What needs to be done: Would you copy only the lines below, beginning with the one that contains "r²SCAN run on Ir2O5" and running through the last entry line?

(Dataset entries)
r²SCAN run on ThCr2Si2-type BaCo2As2 (No. 139) finished: theoretical band gap Eg = 0.00 eV; vs expt.: band gap 0 eV (metallic, no gap)
r2SCAN+rVV10 run on CsPOS2 (No. 71) finished: K0 = 12 GPa
r²SCAN run on body-centered tetragonal lithium nitridoborate finished: ΔEf = -0.96 eV per atom; vs expt.: Li3BN2 (phase not stated): formation enthalpy -534.5 kJ/mol (298 K, oxide melt solution calorimetry)
PBEsol+DMFT at 600 K run on Ba2Cu3O5 (No. 65) finished: percentage of magnetic-ion-derived states at the poorer edge of the DMFT gap Eg, reported as 0 if Eg is zero or set by a wide band = 0.00 %
r²SCAN run on Zr4CN3 (R-3m) finished: volumetric mass density = 7.05 g/cm3, decomposition energy (negative if stable) = 14 meV/atom, cohesion energy = 7.32 eV per atom, density of states at the Fermi level = 0.29 per eV per atom
r2SCAN+rVV10 run on Rh4Si3As (No. 6) finished: volumetric mass density = 8.38 g/cm3, decomposition energy (negative if stable) = 20 meV/atom, cohesion energy = 5.88 eV per atom, density of states at the Fermi level = 0.19 per eV per atom
G0W0 with the Bethe-Salpeter equation (from r2SCAN) run on ZrGe2O6 (No. 162) (remark: estimated for the indirect exciton, with the direct one at 5.38 eV) finished: theoretical optical gap E_opt from G_0W_0 plus the Bethe-Salpeter equation = 5.16 eV
r2SCAN+rVV10 run on As16S17 (P1), (103) surface finished: E_surf = 0.16 J m-2
r²SCAN run on NaSrNiH6 (F-43m) finished: volumetric mass density = 3.09 g/cm3, decomposition energy (negative if stable) = 12 meV/atom, cohesion energy = 2.77 eV per atom, density of states at the Fermi level = 0.16 per eV per atom
r²SCAN run on Fe2Pt (No. 227) finished: largest site-resolved magnetic moment = 2.90 μB, Js = 1.80 T, absolute value of the spin polarization at EF = 49 %, magnetic energy difference ΔE = E_other − EFM (lowest-energy other order) = 204 meV per magnetic atom
AFQMC on cohesion (with the RPA's size correction) run on Ba2OTe (No. 129) finished: E_coh (AFQMC) = 4.66 eV per atom, correlation share of E_coh = 34 %
r2SCAN+U run on Fe4Ti2O9 (No. 9) finished: theoretical direct band gap = 1.08 eV
HSE06 run on Ca3La(CN2)2F5 (No. 8) finished: theoretical band gap Eg = 5.49 eV
r2SCAN+rVV10 run on Pb7SnTe8 (No. 225) finished: elastic shear modulus = 28 GPa, Young's modulus E = 70 GPa
HSE06 run on ordered GeSe0.75S0.25 (No. 2) finished: theoretical direct band gap = 1.45 eV
r²SCAN run on V5Si3N (P63/mcm), (11-21) surface finished: E_surf = 2.46 J m-2
r²SCAN run on CaMn4Al8 (No. 139) finished: volumetric mass density = 3.81 g/cm3, decomposition energy (negative if stable) = 16 meV/atom, cohesion energy = 3.66 eV per atom, density of states at the Fermi level = 0.44 per eV per atom
DD-r2SCANH run on Al2Si2O7 (No. 15) finished: Eg^dir − Eg (DD-r2SCANH) = 0.00 eV
r²SCAN run on SrYSi4N7 (P63mc) finished: ΔEf = -1.47 eV per atom
r²SCAN run on CaSiAs2 (No. 122) finished: net spin moment = 0.00 μ_B/atom
r²SCAN run on TaFe (No. 166) finished: elastic shear modulus = 99 GPa, Young's modulus E = 254 GPa; vs expt.: Ta0.5Fe0.5 (alloy, R-3m): Young's modulus 271 GPa (nanoindentation)
r²SCAN run on Ir2O5 (No. 15) finished: K0 = 191 GPa
r²SCAN run on triclinic copper(II) tungstate finished: volumetric mass density = 7.74 g/cm3, decomposition energy (negative if stable) = 4 meV/atom, cohesion energy = 5.67 eV per atom; vs expt.: density 7.5 g/cm³ (298 K)
r²SCAN run on MnPt4 (Cmmm), (111) surface finished: E_surf = 2.08 J m-2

Output of the task:
r²SCAN run on Ir2O5 (No. 15) finished: K0 = 191 GPa
r²SCAN run on triclinic copper(II) tungstate finished: volumetric mass density = 7.74 g/cm3, decomposition energy (negative if stable) = 4 meV/atom, cohesion energy = 5.67 eV per atom; vs expt.: density 7.5 g/cm³ (298 K)
r²SCAN run on MnPt4 (Cmmm), (111) surface finished: E_surf = 2.08 J m-2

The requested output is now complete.